FIG. 9 illustrates operations of a light emitter (e.g., the light emitter 280 of FIG. 3 ) and a light receiver (e.g., the light receiver 285 of FIG. 3 ) when interference caused by external light emitted from an external light source (e.g., the external light source 320 of FIG. 3 ) is present, according to one embodiment. FIG. 7 illustrates an example in which interference caused by external light B is present in all three time frames, while FIG. 9 illustrates an example in which interference caused by external light B is present only in the second frame.
Just as shown in FIG. 8 and explained above, the interference in the second frame may be avoided or reduced by changing (delaying, adjusting) the frame start time point, for example, by a certain time instance, according to one embodiment illustrated in FIG. 10 . FIG. 10 illustrates an operation of the electronic device 101 to change a frame period if interference caused by an external light source (e.g., the external light source 320 of FIG. 3 ) is present as described in FIG. 9 to prevent or reduce interference caused by the external light source 320.

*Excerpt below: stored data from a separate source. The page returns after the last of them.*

compound & space group & system & method & computed bandgap energy [eV] \\
\hline
(010)-oriented Nb1 O5 V1 surface & P2_1/m & 9.2 Å film & HSE & 3.12 \\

## Dy-Co-Sn compound Dy6Co2Sn (Immm)
DFT-PBE results
energy of formation: -0.34 eV/atom

## Co2GePSr (Cm)
N12 results
net moment: 0.12 μB/atom

## α-NbO2, (001) biaxial strain, ε∥ = +1%, ε⊥ = 0
MACE-MPA-0 (machine-learned potential) results
lowest optical phonon at the zone centre (negative if imaginary): 68.17 cm⁻¹

## Zr6GaSi (P-6m2), on the lattice of Ti6GaSi
DFT-PBEsol results
density of states within about 0.2 eV of the Fermi level: 0.519 states/eV per atom

## CuMn2InTe4 (I-42m)
DFT (LDA) results
hole mass (harmonic mean over directions): 0.491 m_e
largest spin moment on one atom: 4.578 μB

## MgLaIrGe2 (magnesium lanthanum iridium germanide) (I-4m2)
PET-MAD-S 1.6 (machine-learned potential) results
volume: 19.6 Å³/atom

## ScInGaAlS6 (R3)
DFT-PBEsol results
lowest optical phonon at the zone centre (negative if imaginary): 69.24 cm⁻¹

## Pd-Sn compound Pd3Sn (Fm-3m)
DFT-r2SCAN results
volume: 16.1 Å³/atom
experiment: Pd3Sn (Pm-3m): volume 15.61 Å³/atom (diffraction)

## Y-Co-Ir-Au compound Y2CoIr2Au (C2/m)
MACE-MPA-0 (machine-learned potential) results
bulk modulus: 143 GPa

## C18H4I4N4S4 (P-1)
DFT (LDA) results
remark: doubtful
mean electron mass: 1.44 m_e

## Al5C3N (P63mc)
PET-MAD-S 1.6+D3(BJ) (machine-learned potential) results
energy of formation: -0.51 eV/atom

## trirutile O6Ta2Zn
TPSS results
onset of strong absorption (10 per μm): 3.602 eV
reflectance at 589 nm: 18.47 %
refractive index at 589 nm: 2.508
extinction coefficient at 589 nm: 0.000
refractive index at 193 nm: 1.557
extinction coefficient at 193 nm: 1.356

## Cu-Ni-Sn compound Cu2NiSn (R3m)
MS1 results
remark: doubtful: it includes the strain energy of another functional's geometry
energy of formation: -0.02 eV/atom
experiment: Cu2NiSn (alloy, Fm-3m): formation enthalpy -56.39 kJ/mol, or -0.1461 eV/atom (298 K, tin solution drop calorimetry)

## Ba-Ru-Pd-Zn compound Ba2RuPdZn (Imm2), using the Ca2RuPdZn cell parameters
WC results
density of states within about 0.2 eV of the Fermi level: 0.337 states/eV per atom

## Cr-Ir-Co-Ni compound Cr2Ir2CoNi (Pm)
DFT-r2SCAN results
density of states within about 0.2 eV of the Fermi level: 0.935 states/eV per atom

## NpIr2Si2 (P4/nmm), +2.25% uniaxial strain along [001], other dimensions held
DFT-r2SCAN results
remark: not the ground state
net moment: 0.74 μB/atom

## beta-Ge2Mo (I4/mmm), uniaxial strain ε = -0.8% along [110]
TM results
density of states within about 0.2 eV of the Fermi level: 0.204 states/eV per atom
mean Fermi velocity: 4.172 10⁵ m/s
energy relative to the unstrained cell: 1.381 meV/atom
uniaxial stress, positive in tension: -3.317 GPa

## ZrTa2NiSi4 (zirconium tantalum nickel silicide) (Pmm2), under 3 GPa
HSE12s results
volume: 14.8 Å³/atom

## RbK2Tl3I6 (rubidium potassium thallium iodide) (C2/m)
DFT-r2SCAN results
volume: 45.4 Å³/atom

## Zr-Ir-Rh-In compound Zr3Ir2RhIn3 (P-62m), using the Zr3Ir2RhAl3 cell parameters
OFR2 results
density of states within about 0.2 eV of the Fermi level: 0.508 states/eV per atom

## SnGaF5 (tin gallium fluoride) (Immm)
optB88-vdW results
calculated band gap: 3.10 eV

## Nb-Cr-Mo compound NbCrMo6 (P4/mmm)
DFT-r2SCAN results
density: 9.682 g/cm³
mean distance to the nearest neighbour: 2.706 Å
lattice constant a: 4.432 Å
lattice constant c: 6.291 Å
mean distance from the Cr site to its 8 nearest neighbours: 2.694 Å

## S3SeW2 (Cm), +2.4% isotropic strain within the (100) plane
GFN1-xTB (tight binding) results
remark: doubtful: it relaxed to a cell whose proportions differ from the given one's by over 8%
mean electron mass: 0.58 m_e

## χ-Co3W, (0001) biaxial strain, ε∥ = +2.4%, ε⊥ = 0
DFT-PBEsol results
remark: doubtful
energy relative to the unstrained cell: 27.39 meV/atom

## B2C2LiNa (P-6m2), uniaxial strain ε = +3% along [0001]
DFT-r2SCAN results
mean transverse strain: 0.007 %

## Cr-Cu-Pd compound CrCu2Pd (Fm-3m)
DFT-PBEsol results
remark: not the ground state
lowest optical phonon at the zone centre (negative if imaginary): 167.6 cm⁻¹

## Fe2WMoS8 (iron tungsten molybdenum sulfide) (Imm2)
DFT (LDA) results
net moment: 0.20 μB/atom

## LuNi3Si2 (lutetium nickel silicide) (P6/mmm), +1% isotropic strain within the (0001) plane
DFT-r2SCAN results
lattice constant a: 5.130 Å
lattice constant c: 3.564 Å
density: 8.325 g/cm³
mean distance to the nearest neighbour: 2.425 Å
shortest distance from Lu to its first shell of neighbours: 2.962 Å
longest distance from Lu to its first shell of neighbours: 3.123 Å

## Sc2Se2SnTe2 (P1)
DFT-PBEsol results
volume: 27.2 Å³/atom

## Ge2HfRu4Si2Zr2 (Immm)
DFT-PBEsol results
lowest optical phonon at the zone centre (negative if imaginary): 76.39 cm⁻¹

## B2O9S2 (C2), under 1.5 GPa
DD-RSH-CAM results
calculated smallest direct gap: 12.67 eV

## GaIn2STe2 (P4mm), under 3 GPa
TM results
density of states within about 0.2 eV of the Fermi level: 0.392 states/eV per atom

As illustrated in FIG. 10 , the electronic device 101 may change (delay or adjust) a time frame period. A frame period of a light emitter (e.g., the light emitter 280 of FIG. 3 ), a light receiver (e.g., the light receiver 285 of FIG. 3 ), and/or a TDC (e.g., the TDC 290 of FIG. 3 ) illustrated in FIG. 10 may be twice as the frame period illustrated in FIG. 9 . A frame rate of FIG. 10 may be half a frame rate of FIG. 9 . That is, for example, the light emitter 280, the external light source 320, and the TDC 290 illustrated in FIG. 9 may have a frame rate of 30 fps, and the light emitter 280, the external light source 320, and the TDC 290 illustrated in FIG. 10 may have a frame rate of 15 fps.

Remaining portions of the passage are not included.